A 100-sq-ft, shed-like THV structure would not have any heat, power or water, with shared bathrooms and kitchens provided separately within the village. Alternatively, the sheds can be larger with a floor area of 200 sq. ft. to include self-contained units with their own bathroom and cooking facilities. For example, about 25 tiny homes could be squeezed into the 20,000-sq-ft area of the City Hall lawn.
New RV parks at some of the aforementioned locations provide a segment of low-income individuals with shelter, but for some it is the final step before homelessness. The city’s 2020 homeless count found 34 respondents who were sleeping in vehicles, while the parking enforcement team reported 87 unique RV clusters over the last month and a half.
City staff emphasize in the memo that none of these options have been deemed as good ideas, given their negative impacts of prolonging homelessness, and that these lists have been compiled only because of city council’s direction.
“Staff have not previously recommended many of the options contemplated in this memo because experience in other jurisdictions have shown them to be less effective, more difficult to manage, and more expensive to implement than providing housing,” reads the memo.
“Further, the experiences of other jurisdictions have demonstrated that often well-intended short-term or interim solutions such as managed encampments generally become permanent encampments, effectively accepting rough sleeping or homelessness as part of the jurisdiction’s housing continuum.”
The memo also provided the results of a recent survey that indicated 17% of those surveyed had previously stayed at Strathcona Park but left because of “safety, theft or behaviour issues, most often described as chaos.” Nearly half (46%) said they would not stay in a managed encampment under any circumstance, as the overwhelmingly reason was “the chaotic environment they felt was inherent with this environment.”

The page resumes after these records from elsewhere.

O 6.559 9.55 8.743
O -0.659 2.231 9.026
O 5.661 5.936 9.027
O 0.01 9.641 9.027
O 8.57 3.07 9.241
O 2.919 6.775 9.241
O -2.731 10.48 9.24
O 3.797 3.024 9.984
O -1.859 6.713 9.992
O 4.469 10.418 9.988
O 6.686 0.194 10.309
O 1.034 3.902 10.322
O 7.358 7.602 10.322
O 0.244 0.309 10.548
O 6.564 4.024 10.547
O 0.913 7.725 10.544
Zr 5.56 2.028 10.839
Zr -0.091 5.737 10.848
Zr 6.238 9.437 10.846
O 4.242 0.467 10.997
O -1.404 4.166 11.024
O 4.913 7.876 11.02
Zr -0.283 2.333 11.169
Zr 6.034 6.048 11.167
Zr 0.392 9.751 11.163
Zr 8.619 3.549 11.262
Zr 2.963 7.277 11.273
Zr -2.676 10.961 11.268
O 9.74 1.72 11.411
O 4.085 5.44 11.425
O -1.558 9.134 11.416
Zr 8.421 0.149 11.58
Zr 2.771 3.871 11.579
Zr -2.862 7.566 11.597
O 1.784 1.87 11.882
O 8.097 5.58 11.901
O 2.441 9.292 11.892
O 7.299 1.989 12.103
O 1.641 5.713 12.131
O -3.996 9.391 12.122
O 4.531 2.889 12.424
O -1.08 6.604 12.442
O 5.214 10.289 12.438
O -0.232 2.797 13.195
O 6.087 6.546 13.195
O 0.437 10.27 13.163
O 8.983 3.634 13.398
O 3.275 7.365 13.421
O -2.298 11.053 13.411
O 8.107 0.056 13.687
O 2.434 3.75 13.684
O -3.172 7.461 13.728
Zr 1.539 1.765 14.018
Zr 7.812 5.473 14.023
Zr 2.161 9.266 14.086
O 0.277 0.165 14.256
Zr 7.765 2.075 14.329
O 6.583 3.887 14.276
Zr 2.131 5.782 14.333
Zr -3.526 9.503 14.346
Zr 4.586 3.258 14.358
Zr -1.107 6.863 14.424
Zr 5.279 10.658 14.376
O 0.916 7.606 14.514
O 5.821 1.514 14.772
O 9.852 1.496 14.801
Zr -1.353 3.488 14.782
O 0.171 5.139 14.816
O 4.183 5.217 14.752
Zr 4.955 7.252 14.789
Zr -0.606 10.993 14.811
O -1.361 8.892 14.863
O 6.534 8.902 14.872
O 3.314 1.786 15.131
O -2.376 5.402 15.14
O 4.012 9.165 15.107
O 1.047 10.042 15.659
O 0.396 2.53 15.771
O 6.691 6.279 15.77
O 8.628 3.084 16.047
O -2.685 10.521 16.049
O 3.092 6.805 16.057
H 0.914 3.166 16.276
H 7.197 6.934 16.261
H 1.82 0.154 16.426
H 8.169 3.842 16.426
H 2.61 7.558 16.431
Ru 0.079 8.381 16.443
H 5.103 0.779 17.389
H -1.588 6.135 17.4
H 4.394 1.003 17.459
H 1.101 5.958 17.61
C -0.917 6.924 17.707
C 0.502 6.824 17.852
H -2.266 8.696 18.011
C -1.281 8.26 18.079
C 1.016 8.067 18.34
C -0.104 8.959 18.478
H 2.043 8.277 18.595
H -0.066 9.986 18.803

A slab (C5H18O78RuZr36), relaxed in r2SCAN+rVV10 with the first 45 atoms held:
138
Lattice="11.9703 0 0 -4.9808 11.1149 0 0 0 27.5" pbc="T T F"
H 0.136 2.003 6.001
H 6.455 5.707 6.001
H 0.808 9.414 6
H 7.439 2.71 6.131
H 1.79 6.416 6.131
H -3.862 10.115 6.135
O -0.314 2.757 6.399
O 6.005 6.461 6.4
O 0.357 10.167 6.4
O 7.946 3.331 6.665
O 2.297 7.037 6.664
O -3.355 10.739 6.665
O 10.665 0.424 7.316
O 5.014 4.129 7.315
O -0.636 7.834 7.316
O 4.15 0.677 7.63
O 8.146 0.699 7.563
Zr 9.684 2.355 7.648
O -1.501 4.382 7.631
O 2.496 4.404 7.561
Zr 4.033 6.059 7.648
O -3.154 8.109 7.562
O 4.819 8.087 7.63
Zr -1.617 9.764 7.648
Zr 3.741 2.632 8.046
Zr -1.91 6.337 8.046
Zr 4.411 10.042 8.046
Zr 6.226 0.108 8.101
Zr 0.575 3.813 8.1
Zr 6.894 7.518 8.101
O 1.75 2.014 8.175
O 8.07 5.719 8.178
O 2.42 9.424 8.178
Zr 0.501 0.4 8.405
Zr 6.821 4.106 8.405
Zr 1.17 7.811 8.405
O 5.89 2.14 8.743
O 0.24 5.845 8.743
O 6.559 9.55 8.743
O -0.659 2.231 9.026
O 5.661 5.936 9.027
O 0.01 9.641 9.027
O 8.57 3.07 9.241
O 2.919 6.775 9.241
O -2.731 10.48 9.24
O 3.79 3.008 9.993
O -1.852 6.72 9.993
O 4.462 10.421 9.979
O 6.678 0.199 10.3
O 1.039 3.892 10.338
O 7.353 7.588 10.308
O 0.249 0.318 10.544
O 6.563 4.022 10.547
O 0.914 7.721 10.541
Zr 5.554 2.027 10.842
Zr 6.238 9.435 10.84
Zr -0.094 5.738 10.861
O 4.237 0.464 11.027
O -1.398 4.171 11.036
O 4.918 7.876 11.045
Zr 0.405 9.741 11.128
Zr -0.279 2.329 11.178
Zr 6.038 6.04 11.165
Zr 8.619 3.558 11.259
Zr 2.967 7.267 11.267
Zr -2.684 10.942 11.29
O 9.735 1.738 11.398
O 4.075 5.429 11.413
O -1.541 9.137 11.44
Zr 8.422 0.163 11.568
Zr 2.771 3.858 11.601
Zr -2.864 7.572 11.591
O 1.788 1.837 11.929
O 8.108 5.589 11.897
O 2.454 9.288 11.872
O 7.298 1.998 12.103
O 1.642 5.709 12.141
O -4.003 9.383 12.074
O 4.541 2.89 12.444
O 5.227 10.358 12.405
O -1.071 6.623 12.459
O 0.494 10.306 13.116
O -0.237 2.764 13.209
O 6.07 6.459 13.186
O 8.977 3.654 13.397
O 3.275 7.37 13.417
O -2.359 10.996 13.52
O 8.109 0.057 13.672
O 2.424 3.736 13.708
O -3.159 7.472 13.72
Zr 7.803 5.477 14.029
Zr 1.512 1.739 14.07
Zr 2.197 9.253 14.08
Zr 7.8 2.093 14.328
O 6.59 3.889 14.34
Zr 2.117 5.779 14.331
Zr 4.581 3.259 14.381
Zr -1.12 6.922 14.447
Zr -3.59 9.425 14.431
Zr 5.251 10.657 14.352
O 0.277 0.136 14.468
O 0.899 7.635 14.497
O 6.379 8.835 14.573
Zr -0.487 11.015 14.698
O 5.849 1.524 14.775
O 9.844 1.517 14.775
Zr -1.352 3.522 14.791
O 0.157 5.176 14.804
O 4.175 5.205 14.756
Zr 4.948 7.257 14.767
O -1.374 9.009 14.977
O 3.32 1.738 15.137
O -2.368 5.434 15.136
O 3.981 9.194 15.147
O 1.077 10.044 15.641
O 0.379 2.592 15.783
O 6.726 6.367 15.757
O 8.682 3.114 16.049
O 3.082 6.811 16.035
H 7.267 7.045 16.187
H 0.898 3.198 16.321
H 8.231 3.873 16.435
H 2.601 7.563 16.412
Ru 0.132 8.386 16.468
O -3.617 9.25 16.452
H 7.518 9.466 16.878
H 3.604 0.434 17.044
H -1.161 10.838 17.17
H 1.051 5.871 17.512
H -1.627 6.237 17.453
C -0.887 6.966 17.748
C 0.527 6.767 17.807
C -1.143 8.307 18.185
H -2.109 8.789 18.162
C 1.15 7.959 18.3
H 2.2 8.092 18.516
C 0.099 8.912 18.531
H 0.233 9.928 18.871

Over half (55%) surveyed would consider staying in a managed encampment, but 54% also said they have personal safety concerns, 48% believe there should be a “check-in” procedure, and 39% noted they would stay only with supports such as security, food, and showers.
Other shelter options outlined by city staff go as far as temporarily converting city-owned buildings into emergency housing or shelter space, such as the warehouse building at 875 Terminal Avenue, the Kingsway Continental Pub at 3484 Kingsway, and the 2400 Motel at 2400 Kingsway. Each of these locations would have a capacity for between 20 and 60 beds.

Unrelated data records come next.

Relaxed structures from a DFT study of O at the Σ9 (114)[1-10] symmetric tilt grain boundary in bcc Mo

They can include metastable forms and reference structures, such as a clean host or a free molecule. Learned potentials proposed many of the starting structures, and made any amorphous part.

A periodic cell (Mo144O), relaxed in r2SCAN with the first 20 atoms held:
145
Lattice="8.9117 0 0 0 9.4523 0 0 0 27.2938" pbc="T T T"
Mo 1.114 3.699 0.082
Mo 5.57 3.699 0.082
Mo 3.342 8.425 0.082
Mo 7.798 8.425 0.082
Mo 1.114 1.07 0.304
Mo 5.57 1.07 0.304
Mo 3.342 5.796 0.304
Mo 7.798 5.796 0.304
Mo 3.342 3.192 1.466
Mo 7.798 3.192 1.466
Mo 1.114 7.918 1.466
Mo 5.57 7.918 1.466
Mo 3.342 0.528 25.355
Mo 7.798 0.528 25.355
Mo 1.114 5.255 25.355
Mo 5.57 5.255 25.355
Mo 3.342 3.078 26.033
Mo 7.798 3.078 26.033
Mo 1.114 7.804 26.033
Mo 5.57 7.804 26.033
Mo 3.342 0.623 2.083
Mo 7.798 0.622 2.084
Mo 1.113 5.348 2.083
Mo 5.569 5.348 2.082
Mo 1.114 2.655 2.853
Mo 5.57 2.655 2.855
Mo 3.342 7.382 2.856
Mo 7.797 7.382 2.854
Mo 7.797 4.782 3.55
Mo 1.112 0.055 3.552
Mo 5.57 0.055 3.551
Mo 3.341 4.78 3.551
Mo 3.34 2.122 4.342
Mo 7.795 2.123 4.342
Mo 1.112 6.849 4.339
Mo 5.568 6.848 4.34
Mo 1.111 4.246 5.038
Mo 5.565 4.246 5.038
Mo 3.34 8.971 5.039
Mo 7.797 8.97 5.042
Mo 1.111 1.613 5.801
Mo 5.567 1.611 5.802
Mo 3.34 6.34 5.806
Mo 7.793 6.342 5.8
Mo 3.338 3.72 6.516
Mo 7.791 3.721 6.513
Mo 1.112 8.447 6.517
Mo 5.566 8.448 6.516
Mo 3.335 1.072 7.303
Mo 7.792 1.075 7.307
Mo 1.107 5.805 7.297
Mo 5.564 5.801 7.307
Mo 1.105 3.183 8.005
Mo 5.56 3.19 8.004
Mo 3.337 7.908 8.006
Mo 7.793 7.914 8.014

City staff also suggested expanding the status quo measure of leasing or acquiring housing, such as low-end hotels and single-room occupancy residences. But this is usually an initiative led and funded by the federal and provincial governments, as it would be highly cost prohibitive for the municipal government to tackle this on its own.
Acquiring hotel properties with 200 units, for instance, could cost as much as $150 million, based on the market price of $750,000 per suite. This does not include the annual operating cost of up to $7.5 million or about $37,500 per suite.

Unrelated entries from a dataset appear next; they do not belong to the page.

Relaxed structures: In0.375Al0.375Ga0.25As0.1875P0.6875Sb0.125/InP on InP(001)

Each layer is strained to the substrate's lattice, and an alloy is one quasirandom cell.

Bulk In0.375Al0.375Ga0.25As0.1875P0.6875Sb0.125, strained in its (001) plane (6 Al, 3 As, 4 Ga, 6 In, 11 P and 2 Sb atoms), relaxed in r2SCAN+rVV10:
32
Lattice="8.3226 0 0 0 8.3226 0 0 0 11.1371" pbc="T T T"
Al 0.036 0.032 0.622
Al 0.058 4.136 0.551
Al 4.084 4.187 0.607
In 4.12 8.305 0.691
As 6.261 4.153 1.813
P 2.042 4.058 1.91
P 6.376 0.017 1.959
P 1.941 0.118 2.033
In 1.948 6.228 3.3
Ga 2.007 2.105 3.377
In 6.407 6.231 3.382
In 6.302 2.104 3.451
As 4.03 2.141 4.838
P 0.134 2.162 4.867
Sb 4.142 6.189 4.927
P 0.055 6.163 4.96
Al 0.164 4.148 6.208
In 0.042 0.013 6.343
Ga 3.987 4.051 6.377
In 4.146 0.112 6.504
P 2.021 4.143 7.731
Sb 6.278 4.131 7.68
P 2.048 0.005 7.911
P 6.291 0.002 7.898
Ga 1.995 2.099 9.081
Ga 2.052 6.214 9.098
Al 6.325 1.982 9.184
Al 6.262 6.315 9.203
As 4.136 2.159 10.36
P 4.119 6.165 10.393
P 0.027 2.068 10.457
P 0.039 6.255 10.477

A superlattice of the two layers (9 Al, 5 As, 5 Ga, 34 In, 40 P and 3 Sb atoms), relaxed in r2SCAN:
96
Lattice="8.3226 0 0 0 8.3226 0 0 0 34.3689" pbc="T T T"
Al 0.008 0.054 0.642
Al 0.063 4.12 0.581
Al 4.089 4.136 0.627
In 4.161 0.027 0.703
As 6.264 4.134 1.833
P 2.048 4.041 1.928
P 6.381 0.032 2.002
P 1.95 0.134 2.013
In 1.958 6.238 3.281
Ga 2.007 2.097 3.391
In 6.405 6.222 3.383
In 6.308 2.111 3.487
As 4.028 2.138 4.849
P 0.141 2.157 4.885
P 0.064 6.163 4.946
Sb 4.14 6.19 4.923
Al 0.168 4.152 6.202
In 0.042 0.003 6.346
Ga 3.985 4.053 6.37
In 4.148 0.108 6.505
P 2.023 4.144 7.717
Sb 6.279 4.133 7.669
P 2.05 0.001 7.907
P 6.291 8.321 7.899
Ga 1.996 2.104 9.063
Ga 2.053 6.207 9.084
Al 6.324 1.984 9.176
Al 6.26 6.31 9.196
As 4.13 2.164 10.347
P 0.033 2.071 10.437
P 4.114 6.155 10.377
P 0.042 6.246 10.455
Al 0.048 0.026 11.718
Al 0.054 4.135 11.674
Al 4.079 4.187 11.737
In 4.097 8.299 11.794
As 6.26 4.154 12.937
P 6.373 0.013 13.003
P 2.032 4.058 13.041
P 1.931 0.099 13.159
Ga 1.994 2.1 14.496
In 6.297 2.062 14.52
In 1.93 6.212 14.454
In 6.411 6.268 14.461
As 4.046 2.077 15.905
P 0.098 2.098 15.952
Sb 4.168 6.245 16.02
P 0.01 6.232 16.085
In 0.031 0.039 17.484
In 0.018 4.127 17.509
In 4.13 0.117 17.633
In 4.146 4.043 17.624
P 6.28 0.049 18.997
P 6.273 4.119 19.015
P 2.04 0.031 19.06
P 2.051 4.137 19.053
In 6.251 6.249 20.439
In 2.049 2.086 20.549
In 6.276 2.079 20.531
In 2.072 6.243 20.489
P 4.174 6.245 21.931
P 4.168 2.082 21.964
P 8.318 2.083 22.03
P 8.31 6.243 21.955
In 4.167 4.171 23.423
In 4.166 8.317 23.421
In 8.319 4.182 23.456
In 8.32 8.305 23.454
P 2.091 4.169 24.906
P 6.234 4.168 24.911
P 2.092 8.319 24.902
P 6.233 8.319 24.908
In 2.087 2.079 26.373
In 6.237 2.081 26.372
In 2.089 6.247 26.377
In 6.235 6.245 26.377
P 8.32 2.074 27.837
P 4.163 6.245 27.849
P -0.001 6.253 27.831
P 4.165 2.082 27.855
In 4.164 4.17 29.318
In 8.321 4.168 29.285
In 4.172 8.318 29.321
In 8.312 8.32 29.319
P 2.065 4.172 30.76
P 6.258 4.183 30.77
P 2.083 8.316 30.771
P 6.24 8.307 30.812
In 2.072 2.085 32.21
In 6.253 2.103 32.226
In 2.063 6.242 32.244
In 6.263 6.224 32.3
P 0.007 2.073 33.702
P 4.156 2.172 33.667
P 4.134 6.154 33.73
P 0.032 6.259 33.8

The purchase of a privately-developed market rental housing building under Rental 100 could cost up to $54 million for 90 units, plus an annual operating cost of $3.4 million.
“It would be extremely challenging and not sustainable for the City of Vancouver to absorb these capital and operating costs within the Capital and Operating budgets without displacing other permanent housing investment contemplated in the Capital Plan, reducing other services across the City, or increasing property taxes significantly,” stated city staff emphatically.
“It is important to note that in order to deliver housing for individuals experiencing homelessness, all of the capital investments outlined below require a commensurate commitment of operating funds to secure affordability and ensure adequate support services.”
City council is expected to use the findings made in the memo for further policy directives.